California has a strong public policy in applying and enforcing its employment laws. See, e.g., Smith v. Superior Court, 39 Cal.4th 77, 82 (2006). For example, California Labor Code § 201 (immediate payment of wages upon discharge or layoff) and § 203 (failure to make payment within required time) encompass this fundamental policy. Id.; Smith v. Rae-Venter Law Group, 29 Cal.4th 345, 360 (2002); see also Hammrel v. Acer Europe, S.A., 2009 WL 30130, at *5 (N.D. Cal. Jan. 5, 2009) (noting "California's important `interest in protecting employees of its state, and enforcing [its] wage laws,' . . . ") (citation omitted). Further, California has a strong public policy against enforcing choice-of-law provisions that would abrogate the plaintiffs' rights to pursue remedies. See Van Slyke v. Capital One Bank, 503 F.Supp.2d 1353, 1361 (N.D. Cal. 2007).

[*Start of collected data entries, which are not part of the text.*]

N 4.658 11.012 4.155
Ta 2.973 12.382 4.223
Ta 6.341 12.404 4.162
N 3.129 6.199 6.071
Ta 1.548 1.467 6.19
Ta 4.675 1.525 6.183
Ta 7.777 1.499 6.204
Ta 10.829 1.544 6.198
Ta 10.808 4.629 6.232
Ta 7.859 4.689 6.24
Ta 7.858 7.723 6.235
Ta 10.8 7.77 6.236
N 3.1 9.318 6.191
Ta 7.795 10.911 6.201
Ta 10.819 10.865 6.199
Ta 1.506 10.915 6.316
Ta 4.728 10.926 6.33
N 3.112 3.023 6.392
N 0.017 3.096 6.402
N 6.215 3.101 6.383
N 6.306 6.206 6.428
N 12.349 6.198 6.351
N 6.237 9.307 6.36
N 12.387 9.3 6.402
N 3.113 0.02 6.534
N 12.373 0.002 6.522
Ta 1.651 4.632 6.536
Ta 4.593 4.649 6.537
Ta 1.605 7.761 6.514
Ta 4.628 7.755 6.534
N 6.236 0.011 6.584
N 9.324 0.006 6.619
N 9.29 3.055 6.557
N 9.348 6.2 6.601
N 9.294 9.348 6.562
Ru 3.128 9.774 8.096
Ru 0.777 6.185 8.243
Ru 5.387 6.184 8.297
Ru 3.088 7.376 8.607
Ru 3.091 4.938 8.665

A slab (N48Ru5Ta48), relaxed in PBEsol with the first 32 atoms held:
101
Lattice="12.4087 0 0 0 12.4087 0 0 0 23.4" pbc="T T F"
N 0 0 2
N 3.102 0 2
N 6.204 0 2
N 9.307 0 2
Ta 1.551 1.551 2
Ta 4.653 1.551 2
Ta 7.755 1.551 2
Ta 10.858 1.551 2
N 0 3.102 2
N 3.102 3.102 2
N 6.204 3.102 2
N 9.307 3.102 2
Ta 1.551 4.653 2
Ta 4.653 4.653 2
Ta 7.755 4.653 2
Ta 10.858 4.653 2
N 0 6.204 2
N 3.102 6.204 2
N 6.204 6.204 2
N 9.307 6.204 2
Ta 1.551 7.755 2
Ta 4.653 7.755 2
Ta 7.755 7.755 2
Ta 10.858 7.755 2
N 0 9.306 2
N 3.102 9.306 2
N 6.204 9.306 2
N 9.307 9.306 2
Ta 1.551 10.858 2
Ta 4.653 10.858 2
Ta 7.755 10.858 2
Ta 10.858 10.858 2
Ta 2.948 0 4.091
Ta 6.356 0 4.083
Ta 9.155 -0.001 4.15
N 10.864 1.381 4.104
N 1.556 4.488 4.103
N 7.768 4.483 4.102
N 4.654 4.801 4.101
N 10.839 4.813 4.103
N 10.85 7.59 4.114
Ta 3.258 9.275 4.086
Ta 6.041 9.285 4.074
N 4.645 10.998 4.122
N 10.855 11.008 4.104
N 4.653 1.395 4.175
N 1.545 1.709 4.152
N 7.762 1.704 4.158
Ta 3.248 3.084 4.158
Ta 6.079 3.08 4.216
Ta 9.447 3.086 4.159
Ta 12.281 3.096 4.187
Ta 0.127 6.204 4.181
Ta 2.97 6.21 4.166
Ta 6.343 6.209 4.189
Ta 9.147 6.209 4.153
N 4.657 7.587 4.209
N 1.545 7.901 4.152
N 7.742 7.913 4.17
Ta 9.418 9.303 4.193
Ta 12.293 9.3 4.203
N 1.559 10.695 4.161
N 7.744 10.705 4.197
Ta 0.144 12.4 4.2
N 6.228 0.009 6.182
N 3.093 0.07 6.19
Ta 10.884 1.576 6.195
Ta 4.696 4.593 6.196
Ta 10.896 4.645 6.197
Ta 1.511 4.679 6.192
Ta 7.74 4.665 6.194
Ta 10.873 7.761 6.205
N 2.983 9.28 6.191
N 6.255 9.26 6.185
Ta 10.875 10.846 6.2
Ta 1.482 1.493 6.3
Ta 7.716 1.553 6.313
Ta 1.53 7.707 6.282
Ta 7.764 7.756 6.306
Ta 4.644 10.824 6.318
Ta 1.452 10.916 6.348
N 9.325 0.02 6.436
Ta 4.702 1.625 6.356
N 3.084 3.108 6.433
N 3.114 6.151 6.445
Ta 4.642 7.707 6.436
Ta 7.829 10.84 6.398
N 9.32 3.112 6.487
N 6.194 6.19 6.505
N 9.323 6.181 6.487
N 9.351 9.296 6.51
N 12.407 9.302 6.529
N 12.323 0.016 6.568
N 0.007 3.109 6.566
N 6.251 3.141 6.577
N 12.377 6.19 6.579
Ru 3.482 9.404 8.143
Ru 3.31 12.059 8.146
Ru 5.972 12.154 8.146
Ru 6.047 9.561 8.164
Ru 4.667 10.835 9.799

The Labor Code defines "wages" to include "all amounts for labor performed by employees . . . whether the amount is fixed or ascertained by the standard of time, task, piece, commission, basis, or other method of calculation." Cal. Lab. Code § 200. "An employer who fails to pay an employee his or her wages, or engages in unlawful wage deductions, violates public policy." Sciborski v. Pacific Bell Directory, 205 Cal.App.4th 1152, 1174 (2012); see also Henry M. Lee Law Corp. v. Superior Court, 204 Cal.App.4th 1375, 1388 (2012); Pineda v. Bank of America, N.A., 50 Cal.4th 1389, 1400 (2010).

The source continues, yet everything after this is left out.